The war on drugs in the United States has been a failure that has ruined lives, filled prisons and cost a fortune. It started during the Nixon administration with the idea that, because drugs are bad for people, they should be difficult to obtain. As a result, it became a war on supply.
As first lady during the crack epidemic, Nancy Reagan tried to change this approach in the 1980s. But her “Just Say No” campaign to reduce demand received limited support.
Over the objections of the supply-focused bureaucracy, she told a United Nations audience on Oct. 25, 1988: “If we cannot stem the American demand for drugs, then there will be little hope of preventing foreign drug producers from fulfilling that demand. We will not get anywhere if we place a heavier burden of action on foreign governments than on America’s own mayors, judges and legislators. You see, the cocaine cartel does not begin in Medellín, Colombia. It begins in the streets of New York, Miami, Los Angeles and every American city where crack is bought and sold.”

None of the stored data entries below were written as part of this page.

Crystal	Space group	Theory	Remark	Formation energy from the elements [eV/atom]
Sn2SiGe2	R3m	PBEsol	-	0.1
PtS8Ti3	No. 164	vdW-DF-cx	doubtful: it includes the strain energy of another functional's geometry	-1.4
ordered AlSe0.5S0.5	No. 187	rev-vdW-DF2	-	-0.9
MoPt4	I4/m	TPSS	doubtful: it includes the strain energy of another functional's geometry	-0.3
MnPb4Se2Te3	No. 107	r2SCAN+rVV10	not the ground state	-0.5
CaIr3LaRh	No. 166	SG4	-	-0.5
Lu4CTe3	Cmmm	SevenNet-0 (machine-learned potential)	-	-1.1
BaNiP2V	No. 119	HSE06	doubtful: it includes the strain energy of another functional's geometry	-1.0
Bi2Cl8S2Zn3	No. 12	r2SCAN+D4	-	-1.1
CaS3Sn	No. 63	PBEsol	-	-1.1
Sr2Mg2SiGe	Ima2	r2SCAN	-	-0.6
CaSeF	C2/m	PBEsol	-	-2.4
Ga2NP	No. 51	SCAN	doubtful: it includes the strain energy of another functional's geometry	0.0
Ca2FNiO3	No. 129	r2SCAN	-	-2.6
NbRe2S4Se2	No. 156	LDA	doubtful: it includes the strain energy of another functional's geometry	-0.6
SSn3	No. 182	PBEsol	-	0.0
GeS2Se2W	No. 12	rVV10	-	-0.3
Cr3Si-type Mo3Pt	-	HSE06	-	-0.1
Ni5RuTaW	No. 38	vdW-DF-cx	doubtful: it includes the strain energy of another functional's geometry	-0.2
Mg2Zn5S5Se2	Cm	PBEsol	-	-0.9
AlLiO6Pb2	No. 146	PBEsol	-	-1.6
Co8Hf3Sc	No. 160	PBEsol	-	-0.4
LiInGeSe4	I-4	PET-OMat-S (machine-learned potential)	-	-0.6
Ti8MoWIr6	I4/mmm	MACE-MPA-0 (machine-learned potential)	-	-0.7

Her warning was prescient, but not heeded. Studies show that the United States has among the highest rates of drug use in the world. But even as restricting supply has failed to curb abuse, aggressive policing has led to thousands of young drug users filling American prisons, where they learn how to become real criminals.
The prohibitions on drugs have also created perverse economic incentives that make combating drug producers and distributors extremely difficult. The high black-market price for illegal drugs has generated huge profits for the groups that produce and sell them, income that is invested in buying state-of-the-art weapons, hiring gangs to defend their trade, paying off public officials and making drugs easily available to children, to get them addicted.
Drug gangs, armed with money and guns from the United States, are causing bloody mayhem in Mexico, El Salvador and other Central American countries. In Mexico alone, drug-related violence has resulted in over 100,000 deaths since 2006. This violence is one of the reasons people leave these countries to come to the United States.
Add it all up and one can see that focusing on supply has done little to curtail drug abuse while causing a host of terrible side effects. What, then, can we do?
First the United States and Mexican governments must acknowledge the failure of this strategy. Only then can we engage in rigorous and countrywide education campaigns to persuade people not to use drugs.
The current opioid crisis underlines the importance of curbing demand. This approach, with sufficient resources and the right message, could have a major impact similar to the campaign to reduce tobacco use.
We should also decriminalize the small-scale possession of drugs for personal use, to end the flow of nonviolent drug addicts into the criminal justice system. Several states have taken a step in this direction by decriminalizing possession of certain amounts of marijuana. Mexico’s Supreme Court has also declared that individuals should have the right to grow and distribute marijuana for their personal use. At the same time, we should continue to make it illegal to possess large quantities of drugs so that pushers can be prosecuted and some control over supply maintained.
Finally, we must create well-staffed and first-class treatment centers where people are willing to go without fear of being prosecuted and with the confidence that they will receive effective care. The experience of Portugal suggests that younger people who use drugs but are not yet addicted can very often be turned around. Even though it is difficult to get older addicted people off drugs, treatment programs can still offer them helpful services.
With such a complicated problem, we should be willing to experiment with solutions. Which advertising messages are most effective? How can treatment be made effective for different kinds of drugs and different degrees of addiction? We should have the patience to evaluate what works and what doesn’t. But we must get started now.
As these efforts progress, profits from the drug trade will diminish greatly even as the dangers of engaging in it will remain high. The result will be a gradual lessening of violence in Mexico and Central American countries.
We have a crisis on our hands — and for the past half-century, we have been failing to solve it. But there are alternatives. Both the United States and Mexico need to look beyond the idea that drug abuse is simply a law-enforcement problem, solvable through arrests, prosecution and restrictions on supply. We must together attack it with public health policies and education.
We still have time to persuade our young people not to ruin their lives.